Linus vs FUSE

Jul 8, 2011 sage

I can’t decide whether Linus is amused or annoyed by the extent to which people hang on his every word, or go nuts over his random rants about this or that. People still talk about his pronouncement about O_DIRECT and tripping monkeys (which has now found a home on the open(2) man page). The latest hullabaloo is about his decree that all FUSE-based file systems are toys.

Clearly, as many have pointed out, calling all such systems “toys” isn’t completely fair. But then it wouldn’t be fun to say it if it were strictly true. There are real systems (big and fast) built on FUSE, just as there are such systems built with Java, Visual BASIC, Cobol, and every other platform/technology we love to mock.

I haven’t seen PLFS come up yet in the discussion, but I think it’s worth mentioning just because it is such a good example of optimizing for the cases that actually matter for your workload. For those not familiar, PLFS (parallel log-structured file system) is a FUSE-based file system built at LANL for their huge many-thousand node clusters that turns all random IO sequential by building a mess of intermediate indices. It sounds like it would be a disaster, but in practice it speeds up their workloads by several orders of magnitude, simply because the underlying parallel file systems on which it is stacked are so bad at those workloads.

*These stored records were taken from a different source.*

Relaxed structures: Ge3N4

In Ge3N4, one Ge atom in 12 (site 2 of 2) was replaced by Na, Rh or Re. All runs used one cell of 28 atoms, in which the atoms and the lattice relaxed.

Ge3N4 (P31c), relaxed in HSE06:
{"group": "P31c", "cell": {"a": 8.209, "c": 5.935}, "sites": [["Ge", "6c", 0.0824, 0.5712, 0.9994], ["Ge", "6c", 0.0858, 0.2533, 0.7039], ["N", "2a", 0, 0, 0.2031], ["N", "2b", "1/3", "2/3", 0.0582], ["N", "6c", 0.0041, 0.3201, 0.9579], ["N", "6c", 0.0443, 0.6563, 0.7274]]}

Na substituting for Ge (site 2 of 2) in Ge3N4 (P31c), 1 in 12, spin-polarized, relaxed in HSE06:
28
Lattice="-0.0182 -0.0051 5.9245 8.3989 -0.075 -0.0251 -4.2646 7.2787 0.0064" pbc="T T T"
Ge 1.382 3.771 0.02
Ge 0.172 6.714 0.013
Ge -1.717 4.089 0.107
N -0.076 4.88 0.282
Ge 1.832 0.741 1.131
N 0.092 0.01 1.215
Ge 7.053 1.101 1.23
Ge 3.855 5.385 1.222
N 5.481 0.195 1.349
N 1.703 2.57 1.384
N 5.388 4.327 1.358
N -1.422 7.133 2.336
N 7.005 2.233 2.696
N 2.918 4.901 2.757
Ge 4.447 0.5 2.86
Ge 5.557 3.342 2.919
Ge 2.456 3.114 2.978
N 4.102 2.292 3.232
Na -2.535 6.555 4.037
N 8.159 0.037 4.16
Ge -0.407 1.939 4.21
Ge 2.578 6.028 4.171
N 1.209 2.85 4.326
N 0.948 6.85 4.264
N -2.589 4.449 4.435
N 2.813 0.18 5.696
N 2.746 4.991 5.706
N -1.237 2.328 5.791

Na substituting for Ge (site 2 of 2) in Ge3N4 (P31c), 1 in 12, spin-polarized, relaxed in PBEsol:
28
Lattice="-0.0305 -0.0194 5.928 8.4085 -0.076 -0.0423 -4.2703 7.2895 -0.0022" pbc="T T T"
Ge 1.353 3.787 0.004
Ge 0.184 6.723 -0.015
Ge -1.771 4.087 0.083
N -0.115 4.901 0.285
Ge 1.834 0.747 1.096
N 0.101 -0.001 1.219
Ge 7.07 1.11 1.225
Ge 3.846 5.369 1.207
N 5.5 0.183 1.335
N 1.684 2.574 1.374
N 5.393 4.341 1.375
N -1.388 7.118 2.249
N 6.996 2.225 2.7
N 2.896 4.9 2.742
Ge 4.47 0.486 2.855
Ge 2.432 3.12 2.981
Ge 5.566 3.365 2.951
N 4.09 2.28 3.214
Na -2.513 6.52 3.958
N 8.215 0.005 4.164
Ge -0.412 1.871 4.221
Ge 2.628 6.055 4.165
N 0.957 6.843 4.247
N 1.193 2.831 4.327
N 5.703 4.375 4.441
N 2.832 0.247 5.622
N 2.707 4.99 5.702
N -1.231 2.323 5.806

Na substituting for Ge (site 2 of 2) in Ge3N4 (P31c), 1 in 12, spin-polarized, relaxed in r2SCAN:
28
Lattice="-0.0235 -0.0105 5.927 8.4015 -0.0763 -0.0325 -4.2671 7.2808 0.0036" pbc="T T T"
Ge 1.38 3.778 0.019
Ge 0.168 6.72 -0.004
Ge -1.728 4.092 0.101
N -0.083 4.886 0.286
Ge 1.839 0.742 1.116
N 0.095 0.01 1.211
Ge 7.053 1.101 1.222
Ge 3.857 5.38 1.215
N 5.478 0.196 1.342
N 1.705 2.571 1.38
N 5.394 4.329 1.365
N -1.424 7.136 2.327
N 7.011 2.23 2.692
N 2.909 4.903 2.747
Ge 4.449 0.494 2.859
Ge 5.566 3.345 2.928
Ge 2.452 3.115 2.98
N 4.103 2.29 3.237
Na -2.542 6.525 4.009
N 8.171 0.029 4.156
Ge -0.406 1.925 4.215
Ge 2.588 6.031 4.168
N 1.207 2.846 4.329
N 0.947 6.844 4.256
N 5.761 4.362 4.427
N 2.803 0.178 5.668
N 2.741 4.988 5.702
N -1.244 2.323 5.792

Rh substituting for Ge (site 2 of 2) in Ge3N4 (P31c), 1 in 12, spin-polarized, relaxed in HSE06:
28
Lattice="0.0049 -0.0466 5.9227 8.229 -0.0482 0.007 -4.1562 7.2349 -0.0596" pbc="T T T"
Ge 0.182 6.589 -0.045
Ge -1.624 4.103 0.081
N 0.034 4.805 0.377
Ge 1.701 0.643 1.119
N 8.217 -0.048 1.184
Ge 6.82 1.135 1.213
Ge 3.777 5.371 1.171
N 1.802 2.482 1.27
N 5.194 0.288 1.357
N 5.342 4.392 1.389
N 2.565 0.131 2.677
N 6.871 2.216 2.706
N 2.832 4.864 2.675
Ge 2.425 3.07 2.912
Ge 4.339 0.565 2.977
Ge 5.513 3.416 2.96
N 4.077 2.357 3.317
Rh -2.464 6.392 3.965
N 8.168 -0.001 4.111
Ge 2.666 5.995 4.108
Ge -0.351 1.833 4.166
N 1.022 6.832 4.249
N 1.201 2.818 4.258
N -2.249 4.587 4.355
N 2.794 4.905 5.611
N -1.567 7.007 5.635
N -1.267 2.271 5.709
Ge 1.451 3.667 5.874

Rh substituting for Ge (site 2 of 2) in Ge3N4 (P31c), 1 in 12, spin-polarized, relaxed in PBEsol:
28
Lattice="0.0043 -0.0436 5.94 8.2477 -0.0569 0.006 -4.1731 7.2606 -0.0555" pbc="T T T"
Ge 0.177 6.605 -0.035
Ge -1.628 4.128 0.09
N 0.039 4.819 0.413
Ge 1.706 0.644 1.112
N 8.233 -0.05 1.174
Ge 6.833 1.138 1.214
Ge 3.782 5.389 1.173
N 1.808 2.487 1.275
N 5.206 0.286 1.366
N 5.344 4.398 1.394
N 2.569 0.117 2.678
N 6.883 2.226 2.709
N 2.828 4.876 2.678
Ge 2.425 3.077 2.924
Ge 4.35 0.564 2.991
Ge 5.514 3.425 2.973
N 4.076 2.359 3.357
Rh -2.483 6.412 3.968
N 8.192 -0.003 4.105
Ge 2.668 6.014 4.116
Ge -0.36 1.846 4.179
N 1.198 2.828 4.274
N 1.019 6.854 4.271
N -2.242 4.612 4.364
N 2.803 4.918 5.62
N -1.277 2.29 5.725
N -1.589 6.993 5.661
Ge 1.452 3.68 5.894

Rh substituting for Ge (site 2 of 2) in Ge3N4 (P31c), 1 in 12, spin-polarized, relaxed in r2SCAN:
28
Lattice="0.0041 -0.044 5.9306 8.2372 -0.0527 0.0057 -4.1642 7.2493 -0.0558" pbc="T T T"
Ge 0.175 6.603 -0.038
Ge -1.627 4.105 0.087
N 0.031 4.815 0.393
Ge 1.703 0.65 1.113
N 8.228 -0.051 1.185
Ge 6.829 1.132 1.215
Ge 3.78 5.381 1.173
N 1.801 2.491 1.276
N 5.202 0.285 1.362
N 5.343 4.393 1.392
N 2.571 0.12 2.664
N 6.883 2.222 2.704
N 2.829 4.875 2.678
Ge 2.424 3.08 2.92
Ge 4.341 0.562 2.982
Ge 5.516 3.415 2.965
N 4.076 2.357 3.333
Rh -2.475 6.397 3.963
N 8.168 0.002 4.118
Ge 2.662 6.008 4.113
Ge -0.354 1.842 4.173
N 1.199 2.827 4.268
N 1.013 6.839 4.259
N -2.244 4.586 4.361
N 2.799 4.915 5.617
N -1.57 7.036 5.64
N -1.274 2.275 5.717
Ge 1.451 3.681 5.886

Re substituting for Ge (site 2 of 2) in Ge3N4 (P31c), 1 in 12, spin-polarized, relaxed in HSE06 (doubtful: two programs disagree under PBEsol):
28
Lattice="-0.0368 -0.0125 5.9369 8.2464 -0.0184 -0.0512 -4.1391 7.2119 0.0105" pbc="T T T"
Ge -1.639 4.095 0.107
N 0.011 4.842 0.378
Ge 1.711 0.666 1.072
Ge 6.854 1.156 1.204
Ge 3.78 5.373 1.195
N 5.223 0.322 1.292
N 1.763 2.503 1.302
N -4.134 7.201 1.273
N 5.363 4.415 1.389
N 2.639 0.064 2.556
N 6.857 2.194 2.726
N 2.824 4.888 2.702
Ge 4.362 0.596 2.904
Ge 2.4 3.096 2.94
Ge 5.511 3.417 2.957
N 4.059 2.37 3.284
Re -2.443 6.43 3.965
Ge 2.663 6.023 4.141
N 8.181 0.024 4.199
Ge -0.372 1.837 4.252
N 1.179 2.841 4.299
N 1.023 6.86 4.273
N -2.291 4.579 4.378
N -1.599 7.142 5.585
N 2.757 4.941 5.652
N -1.274 2.309 5.789
Ge 1.391 3.725 5.911
Ge 0.157 6.618 5.89

Re substituting for Ge (site 2 of 2) in Ge3N4 (P31c), 1 in 12, spin-polarized, relaxed in PBEsol (doubtful: two programs disagree under PBEsol):
28
Lattice="-0.0472 -0.0054 5.9489 8.2661 -0.0199 -0.0655 -4.1502 7.2389 0.0264" pbc="T T T"
Ge -1.642 4.116 0.127
N 0.014 4.865 0.419
Ge 1.705 0.675 1.048
Ge 6.862 1.161 1.197
Ge 3.785 5.394 1.198
N 5.224 0.334 1.282
N 1.762 2.515 1.31
N -4.156 7.229 1.291
N 5.376 4.442 1.4
N 2.644 0.048 2.539
N 6.861 2.198 2.728
N 2.814 4.906 2.701
Ge 4.371 0.603 2.903
Ge 2.396 3.108 2.953
Ge 5.513 3.43 2.969
N 4.057 2.377 3.321
Re -2.456 6.457 3.96
Ge 2.667 6.047 4.144
N -0.046 0.039 4.251
Ge -0.378 1.848 4.273
N 1.171 2.861 4.315
N 1.024 6.891 4.292
N -2.277 4.618 4.39
N -1.63 7.159 5.569
N 2.761 4.958 5.655
N -1.29 2.33 5.808
Ge 1.382 3.751 5.93
Ge 0.143 6.647 5.908

Re substituting for Ge (site 2 of 2) in Ge3N4 (P31c), 1 in 12, spin-polarized, relaxed in r2SCAN (doubtful: two programs disagree under PBEsol):
28
Lattice="-0.0389 -0.0088 5.9439 8.2541 -0.02 -0.054 -4.1443 7.2237 0.0163" pbc="T T T"
Ge -1.641 4.097 0.114
N 0.01 4.851 0.396
Ge 1.708 0.672 1.068
Ge 6.857 1.156 1.203
Ge 3.783 5.382 1.198
N 5.223 0.326 1.293
N 1.766 2.511 1.308
N -4.143 7.214 1.28
N 5.365 4.419 1.393
N 2.641 0.055 2.549
N 6.867 2.2 2.724
N 2.819 4.9 2.703
Ge 4.362 0.596 2.908
Ge 2.4 3.106 2.948
Ge 5.515 3.418 2.962
N 4.06 2.372 3.304
Re -2.446 6.438 3.97
Ge 2.664 6.036 4.145
N 8.193 0.025 4.2
Ge -0.373 1.844 4.259
N 1.177 2.853 4.308
N 1.02 6.869 4.284
N -2.28 4.587 4.383
N -1.609 7.16 5.587
N 2.763 4.95 5.656
N -1.284 2.313 5.795
Ge 1.391 3.739 5.922
Ge 0.151 6.633 5.904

Anyway, there are just a few points I wanted to make about the kernel vs userspace file systems, having implemented the Ceph client using both. At the risk of stating the obvious:

There is nothing you can do in userspace that you can’t also do in the kernel. Sure, development can be harder in the kernel, but you have unparalleled access to the system. The only significant technical disadvantage of a kernel implementation is fault isolation: a buggy FUSE-based file system won’t take down the system with it.
Implementation is easier with FUSE. At least for something basic. There are some key problems that are harder to solve because of limitations in the interface.
Memory management is easier in the kernel. AB is right when he says that the memory management and file system need to work together. The problem is that it is difficult to push memory management into userspace when you are not the only tenant on the machine. (I suspect that in most of the big production environments where userspace file systems are used, the fs either is the sole tenant or is given some fixed amount of RAM to work with.) The kernel VM, on the other hand, will apply cache pressure dynamically based on the demands of all users of the system. Trying to do that in userspace is extremely awkward at best.
Managing cache coherency is easier in the kernel. Some people don’t care about this (e.g., see NFS, or any of the “toys” Linus was referring to), but we do. This is mainly a result of the limited FUSE interface. You can probably avoid the issue by simply not using the kernel dentry and page caches and reimplementing it all in userspace. That’s a simple enough approach, but is slow, and fails to leverage years of work invested in the core Linux VFS code.
FUSE may be partly to blame. Jeff Darcy has made the point that many of the FUSE shortcomings aren’t inherent to userspace storage, but artifacts of the current interface and kernel politics. Maybe that’s the case, but that is the world we live in. No file system that doesn’t work on Linux (or maybe *BSD) is relevant. And for what it’s worth, most of the people I see complaining about kernel community intransigence haven’t even tried to work upstream; it’s easier than you think, as long as the code you’re pushing isn’t crap.

Which is better for any given project in the end is probably more of a business decision: technical investment, performance, time to market, ease of deployment. If you’re talking purely about the technical limitations of the environment, however, it’s hard to beat the kernel.

Or, if you can, implement both. It makes these sorts of debates that much more fun.